◆ Task brief ◆
Extract the entries in their exact form.

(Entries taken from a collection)
::::::::::
DFT results

We ran PBE+D3 on trirutile ZnTa2O6 and found that its ion-clamped dielectric constant is 5.56.
We ran r2SCAN+D4 on coulsonite (FeV2O4) (remark: in its own antiferromagnetic order) and found that its magnetic moment per atom is 0.00 μ_B/atom. Experimentally, it has a saturation moment per atom of 0.151 μB (spinel).
We ran rev-vdW-DF2 on NZP-type RbTi2(PO4)3 and found that its enthalpy of formation is -2.67 eV per atom.
We ran r2SCAN+rVV10 on rock-salt CaS [Fm-3m] and found that its static relative permittivity is 10.5. Experimentally, it has a static permittivity of 9.3.
When PrB6 [Pm-3m] is calculated with vdW-DF2, the a-axis length is 4.180 Å. As measured, it has a = 4.121 Å (CaB6 type).
When B19 TiPd is calculated with r2SCAN+D4, the volume is 15.4 A^3/atom. When TiPd (Pm-3m) is measured, the volume is 16.08 Å³/atom (diffraction).
We ran r2SCANh on calcite-type VBO3 [R-3c] and found that its calculated band gap is 1.89 eV.
When PbF2 [Fm-3m] is calculated with r2SCAN+D3, the static relative permittivity is 28.4. As measured, it has a static permittivity of 29.3 (cubic).
When UAs2 [P4/nmm] is calculated with HSEsol, the a-axis length is 3.947 Å and the c lattice constant is 8.222 Å. In experiments on it, a = 3.962, c = 8.132 Å (Cu2Sb type).
We ran BEEF-vdW on rock-salt NbC [Fm-3m] (remark: without LO-TO splitting) and found that its highest-frequency Γ mode without LO–TO splitting is 514 cm^-1. As measured, it has a zone-centre TO phonon of 17 THz (zone-centre optical mode, TO and LO not distinguished).
When YVO4 [I41/amd] is calculated with revPBE+D3, the static relative permittivity is 12.2. Experiment gives it a static permittivity of 9.9 (polycrystal, microwave dielectric measurement).
We ran HSE06 hybrid DFT on frohbergite (FeTe2) and found that its a-axis length is 5.226 Å, its b is 6.259 Å and its c lattice constant is 3.889 Å. When it is measured, a = 5.26 Å (ε, oP6, on the paper's own axes).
::::::::::
◆ Exercise result ◆
DFT results

We ran PBE+D3 on trirutile ZnTa2O6 and found that its ion-clamped dielectric constant is 5.56.
We ran r2SCAN+D4 on coulsonite (FeV2O4) (remark: in its own antiferromagnetic order) and found that its magnetic moment per atom is 0.00 μ_B/atom. Experimentally, it has a saturation moment per atom of 0.151 μB (spinel).
We ran rev-vdW-DF2 on NZP-type RbTi2(PO4)3 and found that its enthalpy of formation is -2.67 eV per atom.
We ran r2SCAN+rVV10 on rock-salt CaS [Fm-3m] and found that its static relative permittivity is 10.5. Experimentally, it has a static permittivity of 9.3.
When PrB6 [Pm-3m] is calculated with vdW-DF2, the a-axis length is 4.180 Å. As measured, it has a = 4.121 Å (CaB6 type).
When B19 TiPd is calculated with r2SCAN+D4, the volume is 15.4 A^3/atom. When TiPd (Pm-3m) is measured, the volume is 16.08 Å³/atom (diffraction).
We ran r2SCANh on calcite-type VBO3 [R-3c] and found that its calculated band gap is 1.89 eV.
When PbF2 [Fm-3m] is calculated with r2SCAN+D3, the static relative permittivity is 28.4. As measured, it has a static permittivity of 29.3 (cubic).
When UAs2 [P4/nmm] is calculated with HSEsol, the a-axis length is 3.947 Å and the c lattice constant is 8.222 Å. In experiments on it, a = 3.962, c = 8.132 Å (Cu2Sb type).
We ran BEEF-vdW on rock-salt NbC [Fm-3m] (remark: without LO-TO splitting) and found that its highest-frequency Γ mode without LO–TO splitting is 514 cm^-1. As measured, it has a zone-centre TO phonon of 17 THz (zone-centre optical mode, TO and LO not distinguished).
When YVO4 [I41/amd] is calculated with revPBE+D3, the static relative permittivity is 12.2. Experiment gives it a static permittivity of 9.9 (polycrystal, microwave dielectric measurement).
We ran HSE06 hybrid DFT on frohbergite (FeTe2) and found that its a-axis length is 5.226 Å, its b is 6.259 Å and its c lattice constant is 3.889 Å. When it is measured, a = 5.26 Å (ε, oP6, on the paper's own axes).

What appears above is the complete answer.